Romans 4:20-21 “He (Abraham) did not waiver at the promise of God through unbelief, but was strengthened in faith, giving glory to God, and being fully convinced that what He (God) had promised He was able to perform.”

 

There is no other conclusion but that what Abraham was being tested for was none other than his faith in the physical resurrection from the dead. Abraham had to cross a threshold in his heart that if he killed the son of promise that God had given to him, that God would have no other choice but to raise Isaac from the dead, in order to fulfill His promise to Abraham that through Isaac all the nations would be blessed.

 

John 8:56 “Your father Abraham rejoiced to see My day, and he saw it and was glad.”

 

When did Abraham see Jesus’ day? When he lifted (up) his eyes and looked. By faith Abraham saw the cross and rejoiced, before he saw the ram that was caught in the thicket by its horns.

 

So that not only did Job believed and testified to the resurrection from the dead, but we see also that faith in the physical resurrection from the dead was an essential part of God’s covenant with Abraham. And is all written there for us in the Old Testament. How could they miss it?

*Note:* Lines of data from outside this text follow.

Relaxed structures from a DFT study of these cases:
- the reaction Co(PF3)3* → Co(PF3)3(g) at the added Co atom (originally bonded to 3 Co) on Co(0001) with an adatom
- the reaction Co* + 3 PF3(g) → Co(PF3)3(g) at the added Co atom (originally bonded to 3 Co) on Co(0001) with an adatom
- the etch reaction Co(s) + 3 PF3(g) → Co(PF3)3(g) of bulk Co (P63/mmc)
- the reaction Co(PF3)2* + PF3(g) → Co(PF3)3* at the added Co atom (originally bonded to 3 Co) on Co(0001) with an adatom
- the added Co atom (originally bonded to 3 Co) carrying 2 PF3 on Co(0001) with an adatom
- the added Co atom (originally bonded to 3 Co) carrying 3 PF3 on Co(0001) with an adatom

They can include metastable forms and reference structures, such as a clean host or a free molecule. Learned potentials proposed many of the starting structures, and made any amorphous part.

A slab (76 Co, 9 F and 3 P atoms, net moment 130.9 μB), relaxed in r2SCAN+rVV10 with the first 25 atoms held:
88
Lattice="12.3167 0 0 6.1583 10.6666 0 0 0 25" pbc="T T F"
Co 0 0 6
Co 2.463 0 6
Co 4.927 0 6
Co 7.39 0 6
Co 9.853 0 6
Co 1.232 2.133 6
Co 3.695 2.133 6
Co 6.158 2.133 6
Co 8.622 2.133 6
Co 11.085 2.133 6
Co 2.463 4.267 6
Co 4.927 4.267 6
Co 7.39 4.267 6
Co 9.853 4.267 6
Co 12.317 4.267 6
Co 3.695 6.4 6
Co 6.158 6.4 6
Co 8.622 6.4 6
Co 11.085 6.4 6
Co 13.548 6.4 6
Co 4.927 8.533 6
Co 7.39 8.533 6
Co 9.853 8.533 6
Co 12.317 8.533 6
Co 14.78 8.533 6
Co 7.377 1.419 7.946
Co 12.311 1.413 7.95
Co 6.137 3.547 7.939
Co 13.558 3.558 7.947
Co 7.396 5.669 7.913
Co 12.344 5.685 7.931
Co 6.177 7.816 7.945
Co 8.656 7.835 7.943
Co 11.063 7.827 7.941
Co 13.573 7.82 7.947
Co 12.304 9.936 7.933
Co 7.395 9.959 7.935
Co 14.792 9.953 7.95
Co 2.441 1.423 7.959
Co 4.914 1.423 7.95
Co 9.855 1.411 7.973
Co 3.689 3.526 7.955
Co 8.623 3.536 7.991
Co 11.068 3.564 7.968
Co 4.945 5.691 7.961
Co 9.851 5.691 7.964
Co 14.788 5.699 7.957
Co 16.034 7.805 7.961
Co 9.859 9.93 7.971
Co 17.281 9.963 7.951
Co 0.013 0.016 9.944
Co 1.235 2.131 9.913
Co 3.697 2.098 9.924
Co 6.167 2.134 9.891
Co 11.105 2.15 9.894
Co 2.471 4.263 9.912
Co 4.902 4.259 9.91
Co 7.352 4.293 9.877
Co 12.316 4.267 9.895
Co 6.108 6.437 9.918
Co 8.493 6.444 9.922
Co 11.159 6.398 9.938
Co 13.567 6.408 9.918
Co 15.994 6.389 9.934
Co 12.302 8.52 9.902
Co 14.789 8.529 9.911
Co 7.378 8.578 9.897
Co 17.224 8.556 9.928
Co 8.645 10.639 9.935
Co 11.068 10.646 9.924
Co 13.536 10.66 9.875
Co 16.03 10.65 9.897
Co 8.64 2.128 10
Co 9.834 4.318 10.085
Co 9.844 8.447 10.071
Co 9.799 6.157 11.808
F 9.161 2.364 12.078
P 9.396 4.054 12.269
F 6.813 6.683 12.83
F 12.754 5.642 12.883
F 8.005 4.081 13.027
P 11.453 6.513 12.979
P 8.345 6.977 13.005
F 12.135 7.924 12.978
F 8.244 8.534 13.127
F 10.363 3.719 13.469
F 11.279 6.398 14.527
F 8.408 6.665 14.533

A slab (76 Co, 9 F and 3 P atoms, net moment 130.9 μB), relaxed in r2SCAN+rVV10 with the first 25 atoms held:
88
Lattice="12.3167 0 0 6.1583 10.6666 0 0 0 25" pbc="T T F"
Co 0 0 6
Co 2.463 0 6
Co 4.927 0 6
Co 7.39 0 6
Co 9.853 0 6
Co 1.232 2.133 6
Co 3.695 2.133 6
Co 6.158 2.133 6
Co 8.622 2.133 6
Co 11.085 2.133 6
Co 2.463 4.267 6
Co 4.927 4.267 6
Co 7.39 4.267 6
Co 9.853 4.267 6
Co 12.317 4.267 6
Co 3.695 6.4 6
Co 6.158 6.4 6
Co 8.622 6.4 6
Co 11.085 6.4 6
Co 13.548 6.4 6
Co 4.927 8.533 6
Co 7.39 8.533 6
Co 9.853 8.533 6
Co 12.317 8.533 6
Co 14.78 8.533 6
Co 2.467 1.445 7.948
Co 9.849 1.398 7.946
Co 12.309 1.437 7.933
Co 4.898 1.459 7.95
Co 8.625 3.518 7.928
Co 6.159 3.563 7.95
Co 11.104 3.566 7.94
Co 4.918 5.715 7.948
Co 12.311 5.655 7.939
Co 14.78 5.694 7.936
Co 11.061 7.83 7.912
Co 13.517 7.812 7.945
Co 17.234 9.946 7.945
Co 7.4 9.972 7.949
Co 9.856 9.991 7.941
Co 7.368 1.408 7.954
Co 3.709 3.594 7.959
Co 13.532 3.566 7.97
Co 7.418 5.703 7.966
Co 9.861 5.689 7.962
Co 6.154 7.83 7.962
Co 8.606 7.835 7.989
Co 15.99 7.803 7.95
Co 12.296 9.947 7.957
Co 14.739 9.938 7.961
Co 4.937 0.025 9.908
Co 7.397 0.023 9.935
Co 12.311 0.013 9.872
Co 3.666 2.143 9.917
Co 6.148 2.129 9.907
Co 8.619 2.114 9.912
Co 11.084 2.165 9.896
Co 13.536 2.159 9.924
Co 9.816 4.229 9.942
Co 4.922 4.26 9.92
Co 7.394 4.268 9.884
Co 14.743 4.255 9.937
Co 3.709 6.37 9.947
Co 6.167 6.367 9.891
Co 13.603 6.387 9.901
Co 11.209 6.5 9.923
Co 14.82 8.528 9.934
Co 17.23 8.516 9.887
Co 9.91 8.552 9.881
Co 12.39 8.573 9.929
Co 8.62 10.652 9.893
Co 16 10.664 9.901
Co 7.38 8.52 9.989
Co 12.249 4.326 10.069
Co 8.686 6.402 10.085
Co 10.292 5.53 11.81
F 7.329 7.965 12.076
P 8.666 6.914 12.279
F 8.395 3.188 12.85
F 12.244 7.843 12.846
F 10.69 2.628 12.972
P 9.785 3.908 12.967
P 11.732 6.369 13.011
F 13.13 5.675 13.127
F 9.374 8.093 13.065
F 7.873 6.227 13.456
F 9.746 4.108 14.516
F 11.432 6.46 14.541

A slab (76 Co, 9 F and 3 P atoms, net moment 131.2 μB), relaxed in r2SCAN+rVV10 with the first 25 atoms held:
88
Lattice="12.3167 0 0 6.1583 10.6666 0 0 0 25" pbc="T T F"
Co 0 0 6
Co 2.463 0 6
Co 4.927 0 6
Co 7.39 0 6
Co 9.853 0 6
Co 1.232 2.133 6
Co 3.695 2.133 6
Co 6.158 2.133 6
Co 8.622 2.133 6
Co 11.085 2.133 6
Co 2.463 4.267 6
Co 4.927 4.267 6
Co 7.39 4.267 6
Co 9.853 4.267 6
Co 12.317 4.267 6
Co 3.695 6.4 6
Co 6.158 6.4 6
Co 8.622 6.4 6
Co 11.085 6.4 6
Co 13.548 6.4 6
Co 4.927 8.533 6
Co 7.39 8.533 6
Co 9.853 8.533 6
Co 12.317 8.533 6
Co 14.78 8.533 6
Co 7.383 1.437 7.948
Co 9.852 1.41 7.941
Co 12.314 1.419 7.95
Co 8.637 3.547 7.947
Co 6.138 3.567 7.945
Co 13.558 3.558 7.943
Co 7.382 5.706 7.934
Co 12.296 5.692 7.928
Co 6.141 7.808 7.946
Co 8.621 7.823 7.936
Co 11.061 7.834 7.942
Co 13.532 7.814 7.949
Co 7.398 9.944 7.947
Co 12.307 9.953 7.944
Co 2.471 1.434 7.955
Co 4.915 1.435 7.957
Co 3.691 3.531 7.952
Co 11.063 3.542 7.951
Co 4.89 5.707 7.955
Co 9.843 5.698 8.015
Co 14.759 5.701 7.957
Co 15.986 7.824 7.955
Co 9.847 9.952 7.966
Co 14.747 9.972 7.958
Co 17.256 9.967 7.954
Co 7.384 0.006 9.908
Co 9.854 0.008 9.908
Co 1.235 2.112 9.9
Co 6.156 2.11 9.902
Co 8.642 2.153 9.906
Co 11.077 2.159 9.911
Co 2.489 4.257 9.917
Co 4.909 4.256 9.909
Co 7.376 4.258 9.88
Co 12.341 4.265 9.884
Co 6.137 6.405 9.925
Co 13.595 6.414 9.919
Co 7.397 8.524 9.897
Co 12.328 8.532 9.9
Co 14.81 8.541 9.92
Co 17.231 8.533 9.904
Co 8.649 10.644 9.919
Co 11.063 10.637 9.914
Co 6.174 10.664 9.901
Co 3.697 2.108 9.952
Co 3.704 6.385 9.951
Co 8.56 6.382 9.997
Co 11.168 6.387 9.992
Co 9.859 8.433 10.034
Co 9.858 4.329 10.055
Co 9.872 6.091 11.957
F 7.826 8.446 12.724
F 11.934 8.425 12.734
F 8.651 3.285 12.878
F 11.029 3.252 12.878
F 6.841 6.301 12.881
F 12.902 6.273 12.896
P 8.271 6.949 12.919
P 11.477 6.932 12.93
P 9.854 4.291 12.953
F 9.856 4.416 14.516
F 8.383 7.02 14.478
F 11.36 7.004 14.489

A slab (76 Co, 9 F and 3 P atoms, net moment 131.1 μB), relaxed in r2SCAN+rVV10 with the first 25 atoms held:
88
Lattice="12.3167 0 0 6.1583 10.6666 0 0 0 25" pbc="T T F"
Co 0 0 6
Co 2.463 0 6
Co 4.927 0 6
Co 7.39 0 6
Co 9.853 0 6
Co 1.232 2.133 6
Co 3.695 2.133 6
Co 6.158 2.133 6
Co 8.622 2.133 6
Co 11.085 2.133 6
Co 2.463 4.267 6
Co 4.927 4.267 6
Co 7.39 4.267 6
Co 9.853 4.267 6
Co 12.317 4.267 6
Co 3.695 6.4 6
Co 6.158 6.4 6
Co 8.622 6.4 6
Co 11.085 6.4 6
Co 13.548 6.4 6
Co 4.927 8.533 6
Co 7.39 8.533 6
Co 9.853 8.533 6
Co 12.317 8.533 6
Co 14.78 8.533 6
Co 9.85 1.419 7.947
Co 3.677 3.559 7.947
Co 8.629 3.573 7.946
Co 4.898 5.712 7.947
Co 7.394 5.676 7.949
Co 14.766 5.709 7.95
Co 11.08 7.819 7.946
Co 13.537 7.859 7.944
Co 2.432 1.402 7.953
Co 4.906 1.431 7.952
Co 7.355 1.442 7.96
Co 12.306 1.406 7.954
Co 6.122 3.571 7.955
Co 11.087 3.581 7.962
Co 13.542 3.563 7.963
Co 9.853 5.68 7.988
Co 12.291 5.683 7.956
Co 6.149 7.825 7.953
Co 8.616 7.815 7.958
Co 15.999 7.848 7.952
Co 9.837 9.945 7.958
Co 7.352 9.957 7.951
Co 12.3 9.984 7.954
Co 14.737 9.994 7.959
Co 17.245 9.96 7.962
Co 4.932 0.008 9.907
Co 3.685 2.14 9.896
Co 6.162 2.124 9.928
Co 8.614 2.115 9.904
Co 11.084 2.129 9.897
Co 13.524 2.141 9.913
Co 7.382 4.25 9.911
Co 4.932 4.273 9.903
Co 14.766 4.274 9.905
Co 3.7 6.391 9.899
Co 6.181 6.401 9.89
Co 13.522 6.405 9.884
Co 7.401 8.535 9.904
Co 9.854 8.534 9.919
Co 12.322 8.549 9.906
Co 14.792 8.535 9.902
Co 17.245 8.541 9.917
Co 16.017 10.646 9.92
Co 6.173 10.662 9.944
Co 8.612 10.665 9.913
Co 13.551 10.659 9.944
Co 9.834 4.24 9.998
Co 12.298 4.268 10.027
Co 8.649 6.375 9.969
Co 11.085 6.431 9.984
Co 10.974 5.068 11.963
F 7.928 4.634 12.824
F 14.037 4.63 12.791
F 12.255 7.856 12.821
F 9.89 7.969 12.778
F 9.161 2.613 12.869
F 12.801 2.605 12.858
P 12.545 4.153 12.925
P 11.022 6.887 12.919
P 9.421 4.159 12.954
F 9.481 4.233 14.516
F 12.496 4.236 14.489
F 10.988 6.824 14.483

A molecule (1 Co, 9 F and 3 P atoms, net moment 1 μB), relaxed in r2SCAN+rVV10:
13
pbc="F F F"
Co 0.174 -0.59 0.66
P 0.941 1.344 0.565
F -0.018 2.578 0.553
F 1.828 1.786 -0.642
F 1.886 1.8 1.724
P -1.846 -0.22 0.822
F -2.902 -1.372 0.729
F -2.405 0.695 -0.315
F -2.505 0.548 2.022
P 1.007 -1.442 -1.021
F 2.549 -1.624 -1.246
F 0.719 -0.641 -2.331
F 0.572 -2.861 -1.52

What were they thinking?

 

Isaiah 26:19 “Your dead shall live; together with my dead body they shall arise. Awake and sing, you who dwell in the dust; for your dew is like the dew of herbs, and the earth shall cast out the dead.”

 

Isaiah gives us an even more amazing insight into the physical resurrection from the dead in the verse above. In the original Hebrew the three words used for “dead” are all different and have different meanings associated with them that gives us insight into what the prophet was trying to convey to us.

 

Your dead shall live: The word translated dead at the beginning of the verse is according to Strong’s concordance # 4191 Muwth and it means To die and it refers to man, or body. So that when it says that your dead shall live is referring to the physically dead human bodies that will be resurrected at some point in the future.

 

My dead body: The next word translated dead is according to Strong’s concordance # 5038 Nbelah and it means Carcass and it can be applied to a human or a bestial carcass, often collectively, meaning that in most instances it applies to both. The meaning of the context is very clear, My dead body is in reference to a sacrificial carcass that is in nature both human and animal, as in the Lamb of God that takes away the sin of the world, amazing!

 

The earth shall cast out the dead: The last word translated dead is according to Strong’s concordance # 7496 Rapha’ and it means the dead or deceased in plural. It comes from the root word # 7495 Raphah and it means to mend, to cure, cause to heal, to make whole thoroughly.

 

Oh what a beautiful picture of the resurrection from the dead we get from the prophet Isaiah. How one verse of Scripture, in the Old Testament mind you, can reveal so much, centuries before the actual resurrection of Jesus from the dead took place.

 

Luke 17:37 “...Where there is a dead body (carcass), there the vultures will gather.” NIV

 

Jesus seems to imply, according to what Isaiah wrote, that those rapture will be gathered together to His sacrificial body that was resurrected from the dead.

 

Daniel 12:2 “And many of those who sleep in the dust of the earth shall awake, some to everlasting life, some to shame and everlasting contemp.”

 

I close with Daniel’s version of the physical resurrection from the dead in the Old Testament that reveals that is not just the righteous that will be resurrected, but what the New Testament also teaches, that at some point all the unbelievers will also be resurrected and will go physically into everlasting contemp.

 

Which brings us to the message of the resurrection; there is life after death, not just life, but physical life as well. Eventually all who die will be resurrected, can you imagine having immortality and having to spend eternity in reproach and contemp. Is there anything in this whisper of time that we have while here on earth, when compared to eternity, that is worth you having to spend eternity away from God’s comfort and love? I am not asking you to become religious, I’m just asking you to get right with Jesus.

 

Make Jesus your savior, why don’t you make Jesus your Lord today, I can guarantee that you will never regret it, never, ever.